We parked our rental car, a sprightly Chevy Sonic, in a lot off Highway 180. Bell Rock loomed in the near-distance, rising from the sage brush and crushed red-rock soil. To the right was Courthouse Rock, another natural formation that betrayed the handiwork of a master sculptor.
We checked our water bottles. We reapplied sunscreen. After months in the Northeast’s sunless desolation, our complexions were fluorescent-white. We had no melanin to protect us from Arizona’s beneficent brightness.
We followed the hiking path, empty at this hour, into the desert. Lizards darted before our footsteps. We stared at the face of Courthouse Rock, a rocky facade of footholds and ledges. Our son raced ahead, scampered up the facade’s footholds. He paused on ledge, smiled down at his water-bottle-toting, sunscreen-daubing parents. We were in the West. The sun shone. The blue sky, brushstroked with cumulous clouds, unfurled before us. We were free.

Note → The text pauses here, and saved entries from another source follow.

Calculated properties

We ran r²SCAN+rVV10 on a neutral H interstitial in Co5Se8 [I-4m2] (26-atom cell, Se-rich) and found that its formation energy is 0.05 eV.
When a neutral vacancy on the Ta sublattice (site 3 of 3) in orthorhombic Hf-Ta-Mo compound HfTa5Mo6 [Immm] (24-atom cell, from the pure elements) is calculated with DFT-HSE06 (remark: doubtful: it includes the strain energy of another functional's geometry), the formation energy is 5.30 eV.
When a neutral vacancy on the Na sublattice (site 3 of 4) in monoclinic sodium indium sulfide Na5InS4 [P21/m] (40-atom cell, from the pure elements) is calculated with DFT-PBEsol, the formation energy is 2.87 eV.
When a neutral vacancy on the Rh sublattice in tetragonal lanthanum scandium rhodium silicide LaScRhSi2 [I-4m2] (25-atom cell, from the pure elements) is calculated with DFT-r2SCAN, the formation energy is 2.59 eV.
We ran DFT-r2SCAN on neutral P on the In site in tetragonal In2Ga2PAs3 [P-4m2] (32-atom cell, from the pure elements) and found that its formation energy is 2.69 eV.
When a neutral vacancy on the Ag sublattice (site 4 of 4) in triclinic Ag-Al compound Ag4Al3 [P1] (28-atom cell, Al-rich) is calculated with DFT (LDA) (remark: doubtful: it includes the strain energy of another functional's geometry), the formation energy is 1.02 eV.
We ran r²SCAN+SOC on neutral Ga on the Au site in tetragonal Ba-Au-Ga compound BaAu2Ga2 [I4/mmm] (25-atom cell, from the pure elements) (remark: doubtful: it includes the strain energy of another functional's geometry) and found that its formation energy is 0.15 eV.
When a neutral vacancy on the Se sublattice (site 4 of 4) in monoclinic magnesium lead tin selenide MgPbSn4Se6 [P2/m] (24-atom cell, from the pure elements) is calculated with MS-B86bl, the formation energy is 1.90 eV.
When a neutral vacancy on the Si sublattice (3-fold site) in monoclinic scandium cobalt titanium silicide ScCoTiSi2 [C2/m] (30-atom cell, from the pure elements) is calculated with PET-OMat-S (machine-learned potential), the formation energy is 3.10 eV.
When a neutral vacancy on the Se sublattice (site 2 of 2) in monoclinic PbSnSSe [Cm] (36-atom cell, from the pure elements) is calculated with DFT-r2SCAN (remark: doubtful), the formation energy is 2.14 eV.
We ran DFT-r2SCAN on a neutral Si vacancy in GdCo2Si2 [I4/mmm] (40-atom cell, from the pure elements) (remark: doubtful: it includes the strain energy of another functional's geometry) and found that its formation energy is 3.90 eV.
We ran MS-B86bl on a neutral Pt-on-Cu antisite in Nb5Pt4Cu [P4/mmm] (40-atom cell, from the pure elements) (remark: doubtful: it includes the strain energy of another functional's geometry) and found that its formation energy is -1.75 eV.
We ran DFT-r2SCAN on a neutral vacancy on the Si sublattice (site 4 of 4) in monoclinic Zr3NbSi4C8 [Pm] (32-atom cell, from the pure elements) and found that its formation energy is 3.87 eV.
We ran PET-OMAD-S (machine-learned potential) on a neutral vacancy on the Ga sublattice (site 3 of 5) in tetragonal Ba-Cu-Ga compound Ba2CuGa7 [P4mm] (30-atom cell, from the pure elements) and found that its formation energy is 1.17 eV.
We ran DFT-PBEsol on a neutral vacancy on the In sublattice in cubic Y6In2NO [Fm-3m] (40-atom cell, from the pure elements) and found that its formation energy is 4.09 eV.
When a neutral vacancy on the Ni sublattice (next to 4 B, 4 Fe and 7 Ni) in monoclinic iron nickel boride FeNi3B2 [C2] (36-atom cell, from the pure elements) is calculated with DFT-r2SCAN (remark: doubtful: it includes the strain energy of another functional's geometry), the formation energy is 1.51 eV.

Sedona is, by some New Age accounts, a locus of energy vortexes (not vortices) that promote improved mental and physical health. Bell Rock is among the most powerful of these vortexes, enhancing our masculine vitality, our feminine empathy, and the balance between the two. We hiked past juniper trees, which were plugged into the site’s spiritual power plant. I felt something between awe and gratitude. So much power, so much beauty.
A butterfly landed on my daughter’s shoulder. She allowed the creature to rest. Our son returned from his climb. We still had several miles to hike. Our shoes and socks were already caked with red dust, oxidized iron particles. The energy within us was strong. “Let’s see whether we can scale Courthouse Rock,” I said.